▸ **WHAT IS NEEDED**: According to the notebook code on the vertical displacement of a car's wheels, at which wheel is the sensor installed?

▸ **TEXT BLOCK**:
###

Image("images/dataset.jpg", width=600, height=600)


# ### 1.4 Vertical displacement of the wheels of a one dimensional car
# 
# A car is running along a road with speed v(t). A sensor is installed at the front wheel to measure the vertical displacement Hi(t) of the front wheel caused by the road profile. If the wheels and road never lose contact, then the vertical displacement of the rear wheel, Ho(t), can be seen as a variable transport delay of Hi(t), which is  determined by the length L between the two wheels and the speed v(t).
# 
# We define the hyperparameters to use.

# In[17]:


TIMESTEPS_BUMPY = 25
BATCH_SIZE_BUMPY = 128
HIDDEN_BUMPY = 128
LEARNING_BUMPY = 0.001
EPOCHS_BUMPY = 100


# In[18]:


bumpy_params = AttrDict(
    rnn_cell=tf.contrib.rnn.LSTMCell,
    rnn_hidden=HIDDEN_BUMPY,
    optimizer=tf.train.RMSPropOptimizer(learning_rate=LEARNING_BUMPY, decay=0.9),
)


# In[19]:


X = pd.read_csv('example_data/bumpy_road.csv')
y = X['RearTireDisplacement'].copy()
X.drop(['RearTireDisplacement', 'Delay'], inplace=True, axis=1)

X, y, X_shuffle, y_shuffle = rolling_past(X, y, TIMESTEPS_BUMPY)
print(X.shape, y.shape)


# In[20]:


tf.reset_default_graph()
data = tf.placeholder(tf.float32, [None, X.shape[1], X.shape[2]])
target = tf.placeholder(tf.float32, [None, y.shape[-1]])
model = SequencePredictionModel(data, target, bumpy_params)


# In[21]:


sess = tf.Session()
sess.run(tf.global_variables_initializer())


# In[22]:


n_batches = X.shape[0] // BATCH_SIZE_BUMPY
print('Start training')
t0 = time.time()
for i in range(EPOCHS_BUMPY):
    batches = preprocess_batched(X_shuffle, y_shuffle, BATCH_SIZE_BUMPY)

###

▸ **INFORMATION PROVIDED**:
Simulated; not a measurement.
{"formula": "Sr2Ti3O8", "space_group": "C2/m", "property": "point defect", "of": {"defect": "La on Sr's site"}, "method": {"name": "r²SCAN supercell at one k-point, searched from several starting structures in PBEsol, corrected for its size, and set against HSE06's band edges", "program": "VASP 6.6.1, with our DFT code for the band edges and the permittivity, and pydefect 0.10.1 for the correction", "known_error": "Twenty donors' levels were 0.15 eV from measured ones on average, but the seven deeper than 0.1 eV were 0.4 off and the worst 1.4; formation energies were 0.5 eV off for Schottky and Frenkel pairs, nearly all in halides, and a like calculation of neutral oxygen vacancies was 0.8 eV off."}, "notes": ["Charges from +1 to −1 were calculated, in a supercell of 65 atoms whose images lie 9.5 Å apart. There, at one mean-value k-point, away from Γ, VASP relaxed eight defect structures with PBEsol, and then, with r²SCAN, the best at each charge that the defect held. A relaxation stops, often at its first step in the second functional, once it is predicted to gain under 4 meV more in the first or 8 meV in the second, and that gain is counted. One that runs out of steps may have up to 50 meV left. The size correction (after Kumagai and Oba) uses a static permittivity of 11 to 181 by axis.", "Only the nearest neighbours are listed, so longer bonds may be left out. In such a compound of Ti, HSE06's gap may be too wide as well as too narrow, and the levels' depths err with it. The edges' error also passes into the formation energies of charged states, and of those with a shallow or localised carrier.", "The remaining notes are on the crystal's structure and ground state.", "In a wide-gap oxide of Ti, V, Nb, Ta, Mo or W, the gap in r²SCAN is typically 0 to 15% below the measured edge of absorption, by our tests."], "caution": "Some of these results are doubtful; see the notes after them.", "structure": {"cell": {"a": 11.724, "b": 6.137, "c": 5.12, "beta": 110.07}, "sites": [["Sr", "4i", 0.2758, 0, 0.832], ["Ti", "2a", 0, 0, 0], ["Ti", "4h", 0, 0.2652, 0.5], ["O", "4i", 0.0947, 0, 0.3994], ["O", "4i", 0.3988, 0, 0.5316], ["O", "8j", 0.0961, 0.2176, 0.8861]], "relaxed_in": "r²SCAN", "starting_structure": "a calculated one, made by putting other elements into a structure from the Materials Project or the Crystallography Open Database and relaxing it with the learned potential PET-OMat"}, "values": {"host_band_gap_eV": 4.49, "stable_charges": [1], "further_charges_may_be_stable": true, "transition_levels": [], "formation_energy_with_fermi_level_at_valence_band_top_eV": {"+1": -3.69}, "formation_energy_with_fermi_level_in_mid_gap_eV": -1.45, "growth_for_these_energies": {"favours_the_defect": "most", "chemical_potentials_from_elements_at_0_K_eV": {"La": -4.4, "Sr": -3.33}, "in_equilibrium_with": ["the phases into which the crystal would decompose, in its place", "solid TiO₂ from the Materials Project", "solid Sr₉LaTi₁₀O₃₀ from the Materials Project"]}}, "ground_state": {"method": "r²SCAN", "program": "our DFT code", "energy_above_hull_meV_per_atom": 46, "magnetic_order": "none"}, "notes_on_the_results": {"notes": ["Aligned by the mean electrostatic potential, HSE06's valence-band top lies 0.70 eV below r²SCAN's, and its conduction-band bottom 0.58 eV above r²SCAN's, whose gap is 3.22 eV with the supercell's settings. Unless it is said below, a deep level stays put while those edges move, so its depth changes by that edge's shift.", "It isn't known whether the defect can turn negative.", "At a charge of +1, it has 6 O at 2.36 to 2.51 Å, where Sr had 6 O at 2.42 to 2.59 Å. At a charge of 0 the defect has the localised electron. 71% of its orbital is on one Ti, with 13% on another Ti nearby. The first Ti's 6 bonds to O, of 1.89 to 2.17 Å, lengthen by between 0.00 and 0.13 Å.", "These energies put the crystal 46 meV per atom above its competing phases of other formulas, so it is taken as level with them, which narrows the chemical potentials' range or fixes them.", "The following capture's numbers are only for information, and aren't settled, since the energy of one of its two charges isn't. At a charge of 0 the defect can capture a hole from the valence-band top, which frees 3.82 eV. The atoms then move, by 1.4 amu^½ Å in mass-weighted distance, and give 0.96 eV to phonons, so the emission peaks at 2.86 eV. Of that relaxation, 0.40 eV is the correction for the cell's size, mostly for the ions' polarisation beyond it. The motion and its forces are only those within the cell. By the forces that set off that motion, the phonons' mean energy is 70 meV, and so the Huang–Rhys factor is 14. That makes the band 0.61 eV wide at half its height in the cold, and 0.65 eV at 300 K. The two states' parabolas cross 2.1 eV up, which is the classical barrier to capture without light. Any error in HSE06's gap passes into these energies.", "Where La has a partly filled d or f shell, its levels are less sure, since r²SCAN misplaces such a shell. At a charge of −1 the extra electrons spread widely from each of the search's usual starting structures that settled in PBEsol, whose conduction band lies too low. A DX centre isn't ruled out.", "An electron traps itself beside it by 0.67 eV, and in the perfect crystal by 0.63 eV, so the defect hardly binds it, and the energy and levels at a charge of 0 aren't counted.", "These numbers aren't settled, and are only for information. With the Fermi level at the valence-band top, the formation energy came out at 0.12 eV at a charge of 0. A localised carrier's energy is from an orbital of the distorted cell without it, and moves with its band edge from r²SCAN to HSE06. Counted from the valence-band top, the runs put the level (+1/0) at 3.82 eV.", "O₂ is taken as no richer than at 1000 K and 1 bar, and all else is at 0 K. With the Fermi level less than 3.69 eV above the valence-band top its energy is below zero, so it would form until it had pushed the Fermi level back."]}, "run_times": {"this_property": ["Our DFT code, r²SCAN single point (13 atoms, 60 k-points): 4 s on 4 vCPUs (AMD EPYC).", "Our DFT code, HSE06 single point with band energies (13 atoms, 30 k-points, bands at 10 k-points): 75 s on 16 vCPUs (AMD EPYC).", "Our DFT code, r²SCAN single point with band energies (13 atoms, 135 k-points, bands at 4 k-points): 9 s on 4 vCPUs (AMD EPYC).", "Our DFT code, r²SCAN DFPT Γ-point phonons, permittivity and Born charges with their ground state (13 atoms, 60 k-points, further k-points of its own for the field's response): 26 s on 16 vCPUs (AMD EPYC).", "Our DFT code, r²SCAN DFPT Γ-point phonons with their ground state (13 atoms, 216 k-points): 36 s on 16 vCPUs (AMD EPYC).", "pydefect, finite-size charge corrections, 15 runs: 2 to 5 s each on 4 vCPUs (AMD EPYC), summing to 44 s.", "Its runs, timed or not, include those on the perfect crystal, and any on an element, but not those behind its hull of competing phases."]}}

###

▸ **RESULT BELOW**: The front wheel.